David Hall and Matthew Burton, “Calvin and Commerce,” p. 49
“The apostle Paul encourages a life of diligence in order to provide for self and family, and cautioned those who were not willing to work, when he said, ‘Those unwilling to work will not get to eat.’ What he meant by this is that if someone is not willing to work, he or she does not have any claim on the generosity of others. Paul modeled such a life of self-support, even while he was busy establishing churches, so that he would not be a financial burden on the community. He strongly commands idle people to ‘settle down and earn the bread they eat.’ He states this even more strongly when he counsels his understudy Timothy that ‘anyone who does not provide for his relatives, especially for his immediate family… has denied the faith.’ This kind of personal responsibility for self-support is consistent throughout the Bible, while making room for generosity and provision for those who cannot care for themselves.”
Austin Hill and Scott Rae, “The Virtues of Capitalism,” p. 35
The author argues that the execution of the rebellious son in Deuteronomy 21:18-21 is an informative case study about the seriousness of the responsibility Israel had to take care of the family and future generations because family was the central economic unit.
Chris Wright, “Old Testament Ethics for the People of God,” p. 310-312
Element 2: Economies flourish when people have integrity and trust each other.
We are to be fair with fellow traders: Lev. 25:14. Both the buyer and the seller can do right in transactions: Gen. 41:57, Lev. 19:35-36, Deut. 25:13-16, Prov. 11:26, 31:16, Jer. 32:25, 42-44.
Wayne Grudem, “Business for the Glory of God,” p. 35
Ezekiel 22:29, Micah 2:2, and Amos 5:11-12 show that one of the main categories of the OT prophets’ denouncements against Israel was their use of extortion, robbery, and oppression of the poor in order to accumulate more and more wealth.

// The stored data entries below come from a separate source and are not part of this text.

Simulation summary

| Compound | Space group | Case | Method | Remark | Result |
|---|---|---|---|---|---|
| IrPt | P4/mmm | - | PBE | - | lowest Γ-point phonon frequency excluding acoustic modes (imaginary reported as negative) 134.9 cm-1 |
| CdI2-type MgBr2 | P-3m1 | - | PBE+D3(BJ) | - | lowest Γ-point phonon frequency excluding acoustic modes (imaginary reported as negative) 94.27 cm-1; ε∞ (isotropic average) 3.457; direction-averaged n(0) 1.859; optical anisotropy Δn (ne − no) -0.099 |
| ReNiAs | F-43m | - | PBEsol | doubtful: differences from other cells or methods may come from unequal k-meshes, smearings or other settings | lowest Γ-point phonon frequency excluding acoustic modes (imaginary reported as negative) 118.2 cm-1 |
| AlBN2 | P3m1 | -2% biaxial strain in the (0001) plane | PBEsol | - | lowest Γ-point phonon frequency excluding acoustic modes (imaginary reported as negative) 299.3 cm-1; ε∞ (isotropic average) 4.951 |
| InGa3As3Sb | Amm2 | - | SevenNet-0 (machine-learned potential) | - | lowest Γ-point phonon frequency excluding acoustic modes (imaginary reported as negative) 49.00 cm-1 |
| rutile MnF2 | P4_2/mnm | - | PET-OMat-S (machine-learned potential) | - | lowest Γ-point phonon frequency excluding acoustic modes (imaginary reported as negative) 31.11 cm-1 |
| delta-ZrH2 | Fm-3m | - | r2SCAN | - | lowest Γ-point phonon frequency excluding acoustic modes (imaginary reported as negative) 1037 cm-1 |
| RuCoNi2Si8 | Cm | - | SevenNet-0 (machine-learned potential) | - | lowest Γ-point phonon frequency excluding acoustic modes (imaginary reported as negative) 39.15 cm-1 |
| NiAs-type NiBi | - | -1% uniaxial strain along [0001] | LDA | - | lowest Γ-point phonon frequency excluding acoustic modes (imaginary reported as negative) 97.66 cm-1 |
| cubic SrSnO3 | Pm-3m | - | PBE | - | lowest Γ-point phonon frequency excluding acoustic modes (imaginary reported as negative) 54.75 cm-1; ε∞ (isotropic average) 4.423; direction-averaged n(0) 2.103; optical anisotropy Δn (ne − no) 0.000 |
| In3GaSe3S | P3m1 | at 2 GPa | PET-OMAD-S+D3(BJ) (machine-learned potential) | - | lowest Γ-point phonon frequency excluding acoustic modes (imaginary reported as negative) 23.58 cm-1 |
| C11b HfPd2 | - | - | PET-OMAD-S (machine-learned potential) | - | lowest Γ-point phonon frequency excluding acoustic modes (imaginary reported as negative) 130.8 cm-1 |
| CaMg2Sb2 | P-3m1 | - | r2SCAN | - | lowest Γ-point phonon frequency excluding acoustic modes (imaginary reported as negative) 79.69 cm-1 |
| La2I3Br3 | P-6 | - | PET-MAD-S 1.6 (machine-learned potential) | - | lowest Γ-point phonon frequency excluding acoustic modes (imaginary reported as negative) 59.00 cm-1 |
| GeO | P4/nmm | at 0.5 GPa | rev-vdW-DF2 | - | lowest Γ-point phonon frequency excluding acoustic modes (imaginary reported as negative) 112.9 cm-1 |
| ScHfFe4 | F-43m | - | PET-OMat-S (machine-learned potential) | - | lowest Γ-point phonon frequency excluding acoustic modes (imaginary reported as negative) 138.6 cm-1 |
| LaBi2TiO6 | R3 | - | PET-OMat-S (machine-learned potential) | - | lowest Γ-point phonon frequency excluding acoustic modes (imaginary reported as negative) 66.28 cm-1 |
| ZrGeO4 | P-42_1m | - | MACE-MPA-0+D3(BJ) (machine-learned potential) | - | lowest Γ-point phonon frequency excluding acoustic modes (imaginary reported as negative) 94.29 cm-1 |
| In2S3 | R-3m | - | r2SCAN+rVV10 | - | lowest Γ-point phonon frequency excluding acoustic modes (imaginary reported as negative) -82.66 cm-1 |
| CaAl2Si2-type BaMg2As2 | P-3m1 | - | PBE | - | lowest Γ-point phonon frequency excluding acoustic modes (imaginary reported as negative) 85.89 cm-1; ε∞ (isotropic average) 9.310; direction-averaged n(0) 3.051 |
| InGaN2 | P3m1 | - | PET-MAD-S 1.6 (machine-learned potential) | - | lowest Γ-point phonon frequency excluding acoustic modes (imaginary reported as negative) 111.0 cm-1 |
| BaCaTi2O6 | Pm | - | rigid-ion Morse (force field) | doubtful | lowest Γ-point phonon frequency excluding acoustic modes (imaginary reported as negative) 88.04 cm-1 |
| GaN | - | -1% uniaxial strain along [1-100] | Stillinger-Weber (force field) | - | lowest Γ-point phonon frequency excluding acoustic modes (imaginary reported as negative) 171.5 cm-1 |
| ScGa2N3 | P3m1 | - | PBE | - | lowest Γ-point phonon frequency excluding acoustic modes (imaginary reported as negative) 99.96 cm-1 |
| CdZn2Te3 | I-4m2 | +1.5% shear strain between [001] and [110] | PBE | - | lowest Γ-point phonon frequency excluding acoustic modes (imaginary reported as negative) 40.11 cm-1 |
| WGeSi | I4mm | - | SevenNet-l3i5 (machine-learned potential) | - | lowest Γ-point phonon frequency excluding acoustic modes (imaginary reported as negative) 157.1 cm-1 |
| ZrPtGe | F-43m | - | PBE | - | lowest Γ-point phonon frequency excluding acoustic modes (imaginary reported as negative) 174.5 cm-1 |
| Cd3GaN | Pm-3m | - | PBEsol | - | lowest Γ-point phonon frequency excluding acoustic modes (imaginary reported as negative) -36.11 cm-1 |
| Ga2AlSb3 | Imm2 | at 6 GPa | PBE | - | lowest Γ-point phonon frequency excluding acoustic modes (imaginary reported as negative) 49.55 cm-1 |
| MgScSe2I | I-4m2 | - | PBEsol | - | lowest Γ-point phonon frequency excluding acoustic modes (imaginary reported as negative) 34.79 cm-1 |
| C | - | 2D sheet, +1% uniaxial strain in its plane, at right angles to a shortest lattice vector | PET-OMAD-S (machine-learned potential) | - | lowest Γ-point phonon frequency excluding acoustic modes (imaginary reported as negative) 876.5 cm-1 |
| MgCdTe2 | R3m | - | PBEsol | - | lowest Γ-point phonon frequency excluding acoustic modes (imaginary reported as negative) 31.90 cm-1 |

Craig Blomberg, “Neither Poverty Nor Riches,” p. 73
The parable of the workers in the vineyard (Matt. 20:1-16) illustrates that “in our economic life, promises are the basis of all of our dealings; they are called contracts.”
David Cowan, “Economic Parables,” p. 57
Often (but not always) ethical behavior that builds trust with associates and clients tends to go hand in hand with business success. A stewardship approach to businesses, practicing God’s ethical values and seeing business’s primary purpose of aligning itself to God’s purposes by serving its customers and employees (as opposed to maximizing profits), more often than not makes such businesses highly competitive – and even industry leaders.
Jeff Van Duzer, “Why Business Matters to God,” p. 118-119, 141, & 180-185
Element 3: In general, people flourish when they take responsibility for their own economic success by doing work that serves others and makes the world better.
Institutions alone can never provide for human development. Human development is a vocation and must be entered into voluntarily in order to be true progress. “Only when it is free can development be integrally human; only in a climate of responsible freedom can it grow in a satisfactory manner.”
Benedict XVI, “Caritas in Veritate,” p. 6, 9
Human freedom consists of the ability to pursue the development of one’s own talents and understand that such resources are God-given responsibilities.
Max Stackhouse, et. al., “On Moral Business,” p. 309
“A Serious Call to a Devout and Holy Life” by William Law (1686-1761) argues that men may differ in their employments but all are meant to serve God and glorify him in it. All things belong to God, so all must be used for God’s glory in a spirit of piety. Law argues that by devoting their trade to God, businessmen will no longer idolize worldly treasures, and will stop separating their Christian religion from their business.